The zaniness of Beat-specialist Rosenthal continues into his fifth novel (Loop’s End, 1992, etc.), as Kerouac comes back from the dead to see what’s shaking in his old haunts.
Except that he’s not Kerouac: in this incarnation all the names have been changed. So “Jack Duluoz” comes back to himself in Mexico (in 1982, for reasons that remain obscure), but hotfoots it quickly to Boulder, home of the Beat-beneficiary Naropa Institute, which is hosting a Jack Duluoz Conference. He meets ex-wife Parker and gets thrown out of her hotel room, wanders into Ginsberg’s place and helps himself to the whiskey before being shown the door, heads out of town on the night wind with Corso, to end up in Disneyland (via Vegas), where they get off the boat and pester the fake gorillas before being arrested with their Mickey Mouse ears askew. Bailed out by Burroughs, they retreat to Venice, then Jack hops a bus to Frisco, but it’s all piano bars and cover charges, and Ferlinghetti has been co-opted by the Young Republicans, so he hops another bus to New York, has a layover in Davis with Snyder that turns into a pleasant interlude, largely because Snyder is able to accept that he’s Jack-back-from-the-dead.

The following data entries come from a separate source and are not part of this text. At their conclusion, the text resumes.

Calculated properties

compound; symmetry; theory; elastic tensor component C44 [GPa]; Voigt-Reuss-Hill Poisson ratio ν_VRH; vL (polycrystal) [km s⁻¹]; aggregate shear-wave velocity VS [km s⁻¹]; elastic-constant Debye temperature TD [K]
Au-Ag-Sn compound Au2AgSn4; R-3m; PET-MAD-S 1.6 (machine-learned potential); 14.56; 0.395; 3.070; 1.281; 149.3
YPt2Si; P63/mmc; PET-OMat-S (machine-learned potential); 59.83; 0.335; 4.204; 2.092; 264.6
Ti-Mo-Al compound Ti5Mo4Al; P4/mmm; PET-OMAD-S (machine-learned potential); 15.11; 0.412; 5.130; 1.982; 268.7
Mo-Mn-Ir compound MoMnIr2; P4/mmm; MACE-MPA-0 (machine-learned potential); 190.3; 0.229; 5.526; 3.277; 447.0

Simulation summary

formula; system; functional; remark; result
the reaction N2* → 2 N* on Si-terminated PtSi(011) (axes b < a < c); -; rev-vdW-DF2; "not checked against measurements; the surface itself rearranges"; ΔEr (each adsorbed species calculated separately) 1.52 eV
gaseous Ta(SH); name: (sulfanyl)tantalum; CCSD(T)//ωB97X-D3(BJ); "not checked against measurements; a ground state's spin is unsure"; "vertical ionisation energy (VIE) 7.24 eV; adiabatic ionization energy 7.22 eV; vertical first electron affinity 0.98 eV; adiabatic electron affinity (AEA) 1.07 eV"
vacancy-compensated Sc-doped Pca2₁ Hf0.5Zr0.5O2, Sc on 6.25% of cation sites and vacancies on 1.56% of O sites; single-domain (111) epitaxial film at -2% in-plane biaxial strain, single Hf15Zr15Sc2O63 SQS, 1 ∥ long axis, 3 ∥ polarization defined relative to the fluorite phase; DFT (r2SCAN); not checked against measurements; "C44 87 GPa; C55 90 GPa; C66 126 GPa"
Nb(NMe2)5 adsorbed on α-cristobalite SiO2(101) with 4.9 single silanols per nm²; coverage 0.61 per nm², intact; r2SCAN+rVV10; -; "Q_Bader(adsorbate), net 0.09 e; adsorption-induced vacuum level shift -0.44 eV"
gaseous RuO4; name: ruthenium tetroxide; ωB97M-V//ωB97X-D3(BJ); spin-contaminated; "O 2p character of the orbital vacated on vertical ionization 99 %; RMS radius of the vertically ionized orbital 1.6 Å"
wet-etch reaction in which aqueous OH⁻ breaks the Ge-Ge bond of germanium modeled as a Ge(GeH3)2(OH)-GeH3 cluster; associative pathway, 3 additional explicit waters, etchant concentration 1 mol/L; PBE0-D3(BJ)/SMD//B3LYP-D4; "this method missed its lab check; ωB97M-V's barriers for Ge and SiGe are far above those from measured etch rates"; "Gibbs energy of activation at 25 °C taken as the largest increase from the reactants or any preceding minimum 83.1 kJ/mol; log10 of the per-bond transition state theory rate in s⁻¹ at 25 °C in 1 M etchant -1.8"
Al-terminated Al3Ti(110) slab with In substituted at one Al site 4.0 Å below the surface; -; BEEF-vdW on rescaled rev-vdW-DF2 geometries; "the same calculation in rev-vdW-DF2 missed its lab check on pure metals; not fully relaxed"; ΔE_sub (In from InH3(g) − 3/2 H2(g), Al to Al(s)) -0.96 eV
Ru(0001) with a quarter monolayer of atomic oxygen adsorbed at hcp hollows in a (2×2) arrangement; "C atom (bonded to 2 H and 2 C; 1.5 Å above the adsorbate-free surface's top heavy atom) of intact adsorbed butanal, adsorbed at a surface density of 0.99 × 10¹⁴ per cm²"; r2SCAN ΔSCF on r2SCAN+rVV10 geometries; not checked against measurements; "core-level C 1s binding-energy shift (relative to C bonded to 2 H and 2 C in gaseous butanal, 1.52 and 1.52 Å from its heavy neighbours, after adding the adsorbate-free surface's work function) -1.41 eV; initial-state part of the C 1s shift (relative to C bonded to 2 H and 2 C in gaseous butanal, 1.52 and 1.52 Å from its heavy neighbours, after adding the adsorbate-free surface's work function) 1.35 eV; final-state (screening) part of the C 1s shift (relative to C bonded to 2 H and 2 C in gaseous butanal, 1.52 and 1.52 Å from its heavy neighbours, after adding the adsorbate-free surface's work function) -2.76 eV"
Calculated properties

Within r²SCAN + T-matrix, bromine replacing oxygen in magnesium monoxide (MgO) (net charge +1 e) (remark: not checked against measurements; the defect's scattering is probably a little low; a weak resonance can come from the cell's size) is found to have a phonon-scattering resonance frequency f<sub>res</sub> of 5.1 THz.
Within ωB97M-V//ωB97X-D3(BJ), the gas-phase dissociation CuCl(SMe2)⁺ → Cu(SMe2) + Cl⁺ (remark: not checked against measurements; the double hybrid and the other functionals disagree) is found to have a 0 K dissociation energy of 9.17 eV.
A top Sn atom (originally bonded to 5 O and 1 F) on fluorinated rutile SnO<sub>2</sub>(110) slab with 9.3 surface F per nm² (1.29 nm² supercell) was studied in r²SCAN+rVV10 (remark: sensitive to the slab's thickness), where its Sn Bader charge equals 2.65 e and its shortest bond length between the Sn atom and the surface equals 2.09 Å.
A Ga atom (bonded to 4 O; to 5 O without the defect; 3.62 Å from the defect) at interstitial H (charge +1; as a hydroxyl; nearest metals Ga at 2.3 Å, Zn at 2.4 Å, Ga at 2.7 Å, Zn at 2.9 Å and Ga at 3.6 Å) in amorphous In-Ga-Zn-O (In:Ga:Zn = 1:1:2) was studied in DFT-r2SCAN (remark: not checked against measurements; a learned potential made the glass; without the cell's charged background, about 0.2 eV higher per unit of positive charge; with the core hole its sign may differ), where its ΔE<sub>B</sub>(Ga 1s, initial state) with respect to the pristine-film Ga average equals -0.13 eV and its Ga 1s binding energy shift in the initial-state approximation, relative to the same atom without the defect equals 0.08 eV.
the gas-phase dissociation SH⁺ → S⁺ + H was studied in ωB97M-V//ωB97X-D3(BJ) (remark: not checked against measurements), where its 0 K dissociation energy equals 3.67 eV.
An O atom (bonded to 2 In, 1 Ga and 1 Zn; to 2 In and 2 Ga without the defect; 2.44 Å from the defect) at an O vacancy holding two H (charge 0; as two H on metals; the missing O was bonded to 1 In and 2 Ga; nearest metals Ga at 2.0 Å, Ga at 2.0 Å, In at 2.4 Å, Zn at 2.9 Å and Zn at 3.0 Å) in glassy InGaZnO<sub>4</sub> was studied in DFT-r2SCAN (remark: not checked against measurements; a learned potential made the glass; with the core hole its sign may differ), where its ΔE<sub>B</sub>(O 1s, initial state) with respect to the pristine-film O average equals 0.20 eV and its O 1s binding energy shift in the initial-state approximation, relative to the same atom without the defect equals 0.22 eV.
the entrance-channel complex of the gas-phase Al(CH<sub>3</sub>)<sub>3</sub> + CH<sub>3</sub>OH → Al(CH<sub>3</sub>O)(CH<sub>3</sub>)<sub>2</sub> + CH<sub>4</sub> protolysis (multiplicity = 1) was studied in ωB97M-V//ωB97X-D3(BJ) (remark: not checked against measurements), where its enthalpy at 298 K with respect to the infinitely separated reactants equals -79.3 kJ/mol.
Within one-shot HSE06 on r²SCAN+rVV10 orbitals and geometries, a t-ZrO<sub>2</sub> (110) slab in vacuum (P42/nmc, 6 cation layers) (H<sub>2</sub>O adsorbed on both surfaces at 3 per 26 Å² each, indexed to lattice parameters 3.6, 3.6 and 5.2 Å) (remark: not checked against measurements; some molecules are loosely bound and turn easily; sensitive to the arrangement of H) is found to have a change in ionization potential relative to the bare film (from the bulk VBM, averaged over both surfaces) of -1.92 eV.
gaseous SiMe3(nBu) (name: butyltrimethylsilane) was studied in binary-encounter-Bethe (BEB) theory on Hartree-Fock orbitals with an ωB97M-V threshold (remark: not checked against measurements), where its electron-impact total ionization cross section (TICS) at 70 eV equals 22.6 Å², its electron-impact total ionization cross section (TICS) at 100 eV equals 21.9 Å², its electron-impact total ionization cross section (TICS) at 200 eV equals 17.1 Å², its electron-impact total ionization cross section (TICS) at 500 eV equals 9.93 Å² and its electron-impact total ionization cross section (TICS) at 1000 eV equals 5.98 Å².
Within ωB97M-V/SMD//B3LYP-D4, TS2 for cleavage of the Si–O bond of the SiO<sub>2</sub> model cluster Si(OSiH<sub>3</sub>)(OH)<sub>2</sub>-OSiH<sub>3</sub> by HF in water (3 further explicit waters, etchant at 1 mol/L, associative path; at this point: H transfer) is found to have a Wiberg bond order between the central Si and the leaving O of 0.45, a partial charge on the central Si from IAO population analysis of 1.91 e and an IAO-derived partial atomic charge on the O being displaced of -0.92 e.
the fcc-Rh(111)/melt-quenched-W<sub>2</sub>C/fcc-Rh(111) stack with a barrier of about 10 Å (mean of 3 small samples, listed from the bottom up, close-packed rows parallel, the two leads aligned) was studied in r²SCAN + Landauer transport (remark: this method missed its lab check on sharp joins of pure metals; a learned potential made the glass; it has moments that may be an artifact), where its resistance–area product (RA) equals 2.58 fΩ m².
Within DFT-HSE06, tetragonal (P42/nmc) HfO<sub>2</sub> co-doped with 12.5 at.% Gd and 12.5 at.% Ta (cation basis) (unstressed, disorder represented by a single Hf<sub>24</sub>Gd<sub>4</sub>Ta<sub>4</sub>O<sub>64</sub> quasirandom cell) (remark: the same calculation in r2SCAN+rVV10 missed its lab check; the tetragonal cell is distorted, and is tetragonal only on average) is found to have a direction-averaged clamped-strain static permittivity of 31.9, an ε<sub>min</sub>^S (static, smallest principal value) of 26.1, an intermediate principal static κ at fixed strain of 33.3 and a largest principal static ε<sub>r</sub> at constant strain of 36.4.
Within optB88-vdW//r²SCAN+rVV10, the reaction Zr(NMe2)4 → C8H23N4Zr* + H* (by C-H scission, on the surface's metal atoms; Zr(NMe2)4 = tetrakis(dimethylamido)zirconium) at a full inhibitor layer of aniline (bound by aniline → C6H6N* + ½ H2; 4.5 per nm²) on bare TiN(100) surface (surface cell area 1.78 nm²) (remark: not checked against measurements; a higher saddle may lie on the way; an unconfirmed saddle; its electronic state is in doubt) is found to have an activation energy from the adsorbed state of 3.02 eV.
aqueous Si-F hydrolysis on post-halogen-etch Si (Si(SiH<sub>3</sub>)<sub>3</sub>-F cluster) with H<sub>3</sub>O⁺ as the acid (no further explicit waters, etchant at 1 mol/L, direct path with no adduct) was studied in B3LYP-D4/C-PCM (remark: this method missed its lab check; with so few waters the separated reactants lie too high, so the etchant seems too reactive), where its increase in Gibbs energy at 25 °C across the pair of points setting the barrier in ωB97M-V equals 165.5 kJ/mol.
Within LAK, hcp caesium (crystal structure from r2SCAN) is found to have a ballistic conductance per unit area across the (0001) plane of 0.236 ×10¹⁵ S/m², a ballistic conductance per unit area across the (10-10) plane of 0.233 ×10¹⁵ S/m², a ballistic conductance per unit area across the (11-20) plane of 0.239 ×10¹⁵ S/m² and a ballistic conductance per unit area across the (10-11) plane of 0.232 ×10¹⁵ S/m².
Within RPBE on rescaled rev-vdW-DF2 geometries, subsurface interstitial O under the Ir(111) surface (the most weakly bound atom of an adsorbed layer of 10.3 O atoms/nm² (6 per cell), with the others left on the surface, most stable site 2.15 to 4.3 Å deep) (remark: the same calculation in rev-vdW-DF2 missed its lab check on pure metals) is found to have an energy referenced to oxygen adsorbed on the surface of 3.06 eV.
InCl<sub>3</sub> on the bare NiAl(110) surface (molecularly adsorbed at 1.08 per nm²) was studied in vdW-DF2 (remark: the same calculation in r2SCAN+rVV10 missed its lab check; counts from the monomer, though the vapour can be largely dimers), where its adsorption energy (negative if bound) equals -2.03 eV.
Within transition-state theory on rev-vdW-DF2//r²SCAN+rVV10, the reaction N-H* + AlMe3 → N-AlMe2* + CH4 (first ligand exchange) on β-Si<sub>3</sub>N<sub>4</sub>(0001) substrate with reactive-site densities of 6.0 NH<sub>2</sub>/nm² and 6.0 NH/nm² (1.50 nm² supercell) (remark: r2SCAN+rVV10 missed its lab check on barriers) is found to have a log10 of the number of barrier crossings per second per free site from the gas at 1 Torr, 200 °C of 1.3, a log10 of the number of barrier crossings per second per free site from the gas at 1 Torr, 300 °C of 0.9, a log10 of the number of barrier crossings per second per free site from the gas at 1 Torr, 400 °C of 0.7, a common logarithm of the rate constant in s⁻¹ for the adsorbed reactant to cross the barrier at 100 °C of -0.9, a common logarithm of the rate constant in s⁻¹ for the adsorbed reactant to cross the barrier at 200 °C of 2.0 and a common logarithm of the rate constant in s⁻¹ for the adsorbed reactant to cross the barrier at 300 °C of 3.8.
Within binary-encounter-Bethe (BEB) theory on Hartree-Fock orbitals with an ωB97M-V threshold, gaseous Cu(acac)2 (name: bis(acetylacetonato)copper) (remark: not checked against measurements; Hartree-Fock's electronic state may differ from DFT's) is found to have an electron-impact total ionization cross section (TICS) at 70 eV of 29.0 Å², an electron-impact total ionization cross section (TICS) at 100 eV of 29.3 Å², an electron-impact total ionization cross section (TICS) at 200 eV of 24.6 Å², an electron-impact total ionization cross section (TICS) at 500 eV of 15.3 Å² and an electron-impact total ionization cross section (TICS) at 1000 eV of 9.50 Å².
BO* on Al/Co-terminated CoAl(110) was studied in rev-vdW-DF2 (remark: this method missed its lab check), where its E<sub>form</sub> (ref. BH<sub>3</sub>(g), H<sub>2</sub>O(g), H<sub>2</sub>(g)) equals -2.43 eV.
Intact adsorbed Si2H6 on clean C54 TiSi<sub>2</sub>(001) surface (adsorbed at an areal density of 0.64/nm²) was studied in r²SCAN on r²SCAN+rVV10 geometries (remark: the thin slab distorts; the surface is metastable, as it has a lower form; partly dissociated, with a bond stretched by over 18%; at best metastable, as a reacted form is lower), where its work function after adsorption equals 4.03 eV.
Within harmonic transition-state theory on r²SCAN+rVV10//rev-vdW-DF2, the reaction SiClN(CH3)2* → SiN(CH3)2* + Cl* on Si-terminated ZrSi2(021) (axes c < a < b) (remark: the same calculation in rev-vdW-DF2 missed its lab check on barriers; the barrier may be too low, as DFT didn't follow the whole path) is found to have a log10 of the rate constant of the forward reaction in s⁻¹ at 200 °C of 11.1, a log10 of the rate constant of the forward reaction in s⁻¹ at 300 °C of 11.6, a log10 of the rate constant of the forward reaction in s⁻¹ at 400 °C of 11.9 and a log₁₀(k_−1/s⁻¹), reverse step, per site with θ = 1 for each reacting adsorbate, T = 300 °C of 2.5.
Within DFT-r2SCAN, an O atom (bonded to 4 Ga; 3.50 Å from the defect) at an O vacancy (charge +2; the missing O was bonded to 3 Ga; nearest metals Ga at 2.1 Å, Ga at 2.4 Å, Ga at 3.0 Å, Ga at 3.2 Å and Ga at 3.5 Å) in amorphous Ga2O3 (remark: not checked against measurements; a learned potential made the glass; the structure isn't a minimum in HSE06; includes a lasting rearrangement of the glass; without the cell's charged background, about 0.2 eV higher per unit of positive charge; with the core hole its sign may differ) is found to have a ΔE<sub>B</sub>(O 1s, initial state) with respect to the pristine-film O average of 0.33 eV and an O 1s binding energy shift in the initial-state approximation, relative to the same atom without the defect of 0.04 eV.
Within DFT-r2SCAN, aluminum(III) oxide (Al<sub>2</sub>O<sub>3</sub>) [R-3c, No. 167] (corundum-type, under uniaxial compressive stress along [2-1-10]) is found to have a compressive true stress σ<sub>true</sub> at 12% compressive strain of 45.2 GPa, a compressive true stress σ<sub>true</sub> at 13% compressive strain of 45.1 GPa and a compressive true stress σ<sub>true</sub> at 14% compressive strain of 37.1 GPa.
Within CCSD(T)//PBE0-D3(BJ), the gas-phase reaction AlI3 + H2O → AlI2(OH) + HI (remark: not checked against measurements) is found to have a ΔH_298K for the reaction of 7.5 kJ/mol.
Within DFT-PBEsol, the band of the O-H stretch of hydrogen-bonded OH bonded to Si (the higher in wavenumber of 2 such; one mode per cell) at the reacting site before the step O-H* + Hf(NEtMe)4 → O-Hf(NEtMe)3* + HNEtMe on amorphous SiO<sub>2</sub> with a surface OH density of 4.1 nm⁻² (1.5 nm² surface cell) (remark: not checked against measurements; one small patch, and a learned potential made the glass; rough, from few k-points) is found to have a per-cell infrared absorption intensity summed over x and y in the surface plane of 650 km/mol.
an extra Ru atom in amorphous silicon oxycarbide with 9% C and no H (charge -1, Fermi level at mid-gap, mean over cells' lowest sites) was studied in PBEsol on r²SCAN geometries (remark: not checked against measurements; the glass is a bond-switching model), where its solution energy with respect to elemental bulk Ru equals 4.41 eV and its solution energy relative to an isolated Ru atom equals -3.36 eV.
gaseous TiCp(OMe)2 (name: (cyclopentadienyl)dimethoxotitanium) was studied in PBE0-D3(BJ)//ωB97X-D3(BJ) (remark: not checked against measurements), where its ionisation energy (vertical) equals 6.54 eV and its AIE equals 6.37 eV.
NiCp2 adsorbed on bare cubic TaN(100), distorted (molecularly adsorbed at 0.65 per nm²) was studied in r²SCAN+rVV10 (remark: partly dissociated, with a bond stretched by over 18%; the thin slab distorts; the surface is metastable, as it has a lower form), where its shortest bond length between an C atom of the adsorbate and an Ta atom of the surface equals 2.52 Å, its shortest bond length between an Ni atom of the adsorbate and an Ta atom of the surface equals 2.60 Å, its shortest bond length between an Ni atom of the adsorbate and an N atom of the surface equals 1.90 Å, its largest change in Ni-C bond length on adsorption equals 1.667 Å and its largest change in carbon-carbon bond length on adsorption equals 0.039 Å.
LiPd [P-6m2, No. 187] was studied in TASK (remark: not checked against measurements), where its resistivity–mean free path product for transport along a, constant-λ approximation equals 9.32 ×10⁻¹⁶ Ω m², its ρ₀λ product along c (constant mean free path approximation) equals 38.1 ×10⁻¹⁶ Ω m² and its ρλ averaged over directions at constant λ equals 12.5 ×10⁻¹⁶ Ω m².
A free-standing 0.81 nm diameter [110] nanowire of zirconium(III) nitride (ZrN) [Fm-3m, No. 225] (Zr<sub>7</sub>N<sub>7</sub> per period, 14 atoms in total) was studied in DFT-r2SCAN (remark: this method missed its lab check on elements' work functions; magnetic here, unlike the bulk, perhaps spuriously), where its WF equals 3.52 eV.
Within r²SCAN+rVV10, La,Ti-codoped m-Hf<sub>0.5</sub>Zr<sub>0.5</sub>O<sub>2</sub> (P21/c), 6.25% La and 3.12% Ti per cation site, compensating V_O on 1.56% of O sites (unstressed, disorder represented by a single Zr<sub>15</sub>Hf<sub>14</sub>La<sub>2</sub>TiO<sub>63</sub> quasirandom cell) is found to have an effective coordination number of lanthanum of 6.6, an average first-shell bond length of La of 2.372 Å, an effective coordination number of hafnium of 6.6, an average first-shell bond length of Hf of 2.127 Å, an effective coordination number of zirconium of 6.6 and an average first-shell bond length of Zr of 2.141 Å.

Computed values

With MS-B86bl, we obtain for a sheet of Hf2PtSe4Te2 a theoretical widest DOS gap near the Fermi level EF of 0.271 eV and a theoretical energy gap between occupied and unoccupied states of 0.271 eV.
With DFT (r2SCAN), we obtain for a neutral O vacancy defect in CaMoO4 (space group I41/amd) (vs. pure elements, 48 atoms/cell) a defect formation enthalpy ΔHf of 5.3 eV.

But the road beckons, and New York leads him to a poetry reading in the Village by his daughter, who’s changed her name, and to an epiphany in her poems that sends him on the last leg of his cross-country tour—to Lowell, Massachusetts, where he was born and died (the first time).
There’s hopped-up frenzy and plenty of wit here, but with a dead-Beat premise and more lampooning than plotting, this story hasn’t a ghost of a chance.